Skip to content

ADR 002 – Use Hugging Face Ecosystem for Machine Learning

Context

The project originally used plain PyTorch with local files for datasets and model storage. This made it hard to share and version models; once trained, they essentially lived on a hard drive with no central management or deployment integration and I had to rely on Google Drive and Dropbox links. Also, training models on different machines is cumbersome because one needs to manually download the dataset every time.

Decision

Adopt the Hugging Face ecosystem for all machine learning–related components, including:

  • Model Hub: hosting and versioning trained models
  • Dataset Hub: storing and sharing datasets
  • transformers and datasets libraries: for training and data handling
  • Trainer API: for standard training workflows

Note: We need to agree on a good naming scheme for storing and retrieving models and datasets efficiently on HuggingFace. This will be the subject of a future ADR.

Rationale

Hugging Face offers a free, community-maintained platform that is now the industry standard for open ML projects. It provides built-in versioning and sharing, making it easy to pull models directly in demos or end-user environments.
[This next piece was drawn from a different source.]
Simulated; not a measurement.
{"formula": "Al2SbTe4", "space_group": "P4/nnc", "property": "lattice thermal conductivity", "of": {"temperature_K": 600}, "method": {"name": "the phonons' Boltzmann equation with three-phonon, four-phonon and isotope scattering, and wave-like tunnelling between branches, on forces from r²SCAN+rVV10", "program": "The DFT code, phono3py 4.13 and FourPhonon 1.3, with our own scripts for the force constants", "known_error": "In our test of r²SCAN near 300 K on 44 crystals that are bonded in three dimensions, it lay typically 13% above single crystals' measured values and 50% above polycrystals', and one in ten was off by a factor of 2."}, "notes": ["The crystal is taken as perfectly ordered, and any mixing of its elements on one kind of site, as in a solid solution, would usually lower the conductivity, and greatly if their masses differ widely.", "The conductivity is a mean over directions, for the perfect lattice as it is at 0 K, whether or not that survives to this temperature.", "The force constants were fitted to the forces in 50 randomly displaced supercells, with Born charges found by perturbation theory with r²SCAN.", "The strongest bonds set the cubic forces' share, which says little of a loosely held atom.", "The carriers' medians are weighted by the heat that each mode carries, and that of the free path needn't be the product of the other two. These medians follow whichever modes still carry the heat, so more scattering can raise them.", "Branches are counted from the lowest at each wavevector.", "The phonons' mesh has 245 wavevectors, and a listed mode's share of the heat is that of all its equivalent wavevectors together. The modes nearest Γ also stand for the longer waves that the mesh misses, so their shares, and those of the lowest frequencies, depend on the mesh.", "Tunnelling between branches is in the conductivity, and is left out of the shares of the heat and of the medians.", "Wavevectors q are in the reciprocal axes of the conventional cell.", "The values leave out spin–orbit coupling.", "The remaining notes are on the crystal's structure and ground state.", "The gap in r²SCAN+rVV10 is typically 20 to 30% too narrow, by our tests.", "With spin–orbit coupling a gap in r²SCAN+rVV10 is usually too narrow, so it needn't be nearer the real one than the gap without."], "caution": "The crystal's structure or ground state is in some doubt; see the notes after the results.", "structure": {"origin_choice": 2, "cell": {"a": 8.251, "c": 13.452}, "sites": [["Al", "4c", 0.25, 0.75, 0.75], ["Al", "4d", 0.25, 0.75, 0], ["Sb", "4e", 0.25, 0.25, 0.1367], ["Te", "16k", 0.0709, 0.5815, 0.1259]], "relaxed_in": "r²SCAN+rVV10", "starting_structure": "a guess, made by putting other elements into another crystal's structure, and relaxing or resizing it with learned potentials"}, "values": {"conductivity_W_per_m_K": 0.91, "conductivity_by_axis_W_per_m_K": {"a": 0.72, "b": 0.72, "c": 1.3}, "isotopically_pure_conductivity_W_per_m_K": 0.92, "conductivity_in_100_nm_grains_W_per_m_K": 0.68, "conductivity_by_axis_within_one_100_nm_grain_W_per_m_K": {"a": 0.54, "b": 0.54, "c": 0.94}, "frequency_below_which_heat_is_carried_in_100_nm_grains_cm-1": {"50%": 30, "90%": 119}, "percent_of_heat_by_the_lowest_three_branches_in_100_nm_grains": 55, "lattice_thermal_diffusivity_mm2_per_s": 0.73, "isochoric_heat_capacity_MJ_per_m3_K": 1.25, "heat_carriers": {"median_free_path_nm": 30, "median_speed_km_per_s": 1.6, "median_lifetime_ps": 17, "percent_of_heat_capacity_that_carries_half_the_heat": 0.49}, "frequency_below_which_heat_is_carried_cm-1": {"50%": 23, "90%": 96}, "percent_of_heat_by_frequency_cm-1": {"0 to 20": 38, "20 to 40": 38, "40 to 60": 7, "60 to 80": 6, "80 to 100": 2, "100 to 120": 2, "120 to 140": 2, "140 to 160": 0, "over 160": 5}, "percent_of_heat_by_branch": {"1": 17, "2": 23, "3": 27, "4": 4, "5": 5, "6": 1, "7 to 84": 23}, "modes_that_carry_the_most_heat": [{"branch": 3, "at": "q = (0, 0, 1/5)", "equivalent_wavevectors": 2, "frequency_cm-1": 18, "speed_km_per_s": 3.6, "lifetime_ps": 76, "percent_of_heat": 7.4}, {"branch": 3, "at": "q = (1/7, 0, 1/5)", "equivalent_wavevectors": 8, "frequency_cm-1": 23, "speed_km_per_s": 3.0, "lifetime_ps": 22, "percent_of_heat": 5.8}, {"branch": 3, "at": "q = (1/7, 0, 0)", "equivalent_wavevectors": 4, "frequency_cm-1": 16, "speed_km_per_s": 2.7, "lifetime_ps": 33, "percent_of_heat": 4.3}, {"branch": 2, "at": "q = (1/7, 0, 1/5)", "equivalent_wavevectors": 8, "frequency_cm-1": 15, "speed_km_per_s": 1.9, "lifetime_ps": 41, "percent_of_heat": 4.3}, {"branch": 2, "at": "q = (1/7, 0, 0)", "equivalent_wavevectors": 4, "frequency_cm-1": 11, "speed_km_per_s": 1.9, "lifetime_ps": 55, "percent_of_heat": 3.8}, {"branch": 3, "at": "q = (1/7, 1/7, 1/5)", "equivalent_wavevectors": 8, "frequency_cm-1": 27, "speed_km_per_s": 2.6, "lifetime_ps": 17, "percent_of_heat": 3.2}, {"branch": 2, "at": "q = (1/7, 1/7, 1/5)", "equivalent_wavevectors": 8, "frequency_cm-1": 18, "speed_km_per_s": 1.8, "lifetime_ps": 34, "percent_of_heat": 3.0}, {"branch": 1, "at": "q = (1/7, 0, 1/5)", "equivalent_wavevectors": 8, "frequency_cm-1": 13, "speed_km_per_s": 1.6, "lifetime_ps": 35, "percent_of_heat": 2.7}], "heat_capacity_weighted_anharmonic_linewidth_percent_of_frequency": 2.9, "that_linewidth_without_four_phonon_scattering_percent": 1.8, "cubic_forces_at_classical_thermal_displacements_percent_of_harmonic": 26, "four_phonon_percent_of_heat_carrying_phonons_scattering": 13, "tunnelling_percent_of_conductivity": 15}, "ground_state": {"method": "r²SCAN+rVV10", "program": "dft", "energy_above_hull_meV_per_atom": 0, "magnetic_order": "none"}, "notes_on_the_results": {"notes": ["The conductivity would be 16% higher without four-phonon scattering, and unchanged in the relaxation-time approximation.", "Our own correction for the longest sound waves, which phono3py's mesh samples poorly, gives 14% of the conductivity.", "The grains' walls are taken to scatter every phonon. The conductivity in grains includes 0.13 W/(m K) of tunnelling, which was calculated again with the walls' scattering added to the modes' widths. The values by axis within one grain include tunnelling.", "Tunnelling isn't calculated again for the mean values without four-phonon scattering and with one isotope of each element, but is held at 0.13 W/(m K).", "By the fitted force constants, the lowest optical mode at Γ is 31 cm⁻¹, moving the atoms mostly perpendicular to c, with 63% of its kinetic energy on Te and 34% on Sb; and the lowest mode of the waves that double the cell, at Z, is 22 cm⁻¹, moving the atoms mostly perpendicular to c, with 69% of its kinetic energy on Te and 24% on Sb. Under 40 cm⁻¹ the fit can be off by tens of cm⁻¹, and can hide a weak instability. A mode can be low because its atoms are heavy, so these shares needn't show which atom is held most loosely.", "A separate calculation of its harmonic spectrum, by frozen waves, found no imaginary mode at its own wavevectors.", "The remaining notes are on the crystal's structure and ground state.", "The ground state's band edges weren't searched for again with spin–orbit coupling, so its gap with that may be too wide."]}, "run_times": {"this_property": ["Drawing of randomly displaced supercells: 2 s on 4 vCPUs (AMD EPYC).", "r²SCAN+rVV10 single point, 54 runs: from 9 s (84 atoms, 2 k-points) to 2.6 min (140 atoms, 2×2×2 k-mesh) on 16 vCPUs, summing to 25 min.", "r²SCAN DFPT permittivity and Born charges with their ground state (28 atoms, 18 k-points, 108-point k-mesh for the density and further k-points of its own for the field's response): 68 s on 16 vCPUs (AMD EPYC).", "phono3py and FourPhonon, phonon Boltzmann transport with three-phonon scattering and randomly sampled four-phonon processes, after a fit of force constants to given forces (28 atoms, 245 three-phonon q-points): 3.7 min on 16 vCPUs (AMD EPYC).", "Together these used 7.9 vCPU-hours."]}}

The same applies to retrieving properly versioned datasets for training, benchmarking, and various demo use cases (e.g., providing sample data in Gradio applications).

Consequences

Pros

  • Centralized and versioned model/dataset hosting
  • Easier sharing, collaboration, and reproducibility
  • Straightforward integration in deployments by letting HuggingFace download the model automatically
  • Large and active community support
  • One can either fully integrate the model by subclassing PreTrainedModel or use it as plain artifact storage of the binary weights file

Cons

  • Requires learning new APIs and conventions
  • Custom training routines may need workarounds
  • Invest time to learn how to convert a PyTorch model into a HF model, incl pre and post processing code

Alternatives

Continuing with plain PyTorch and local storage would have been simpler but lacked any versioning, reproducibility, or sharing capabilities.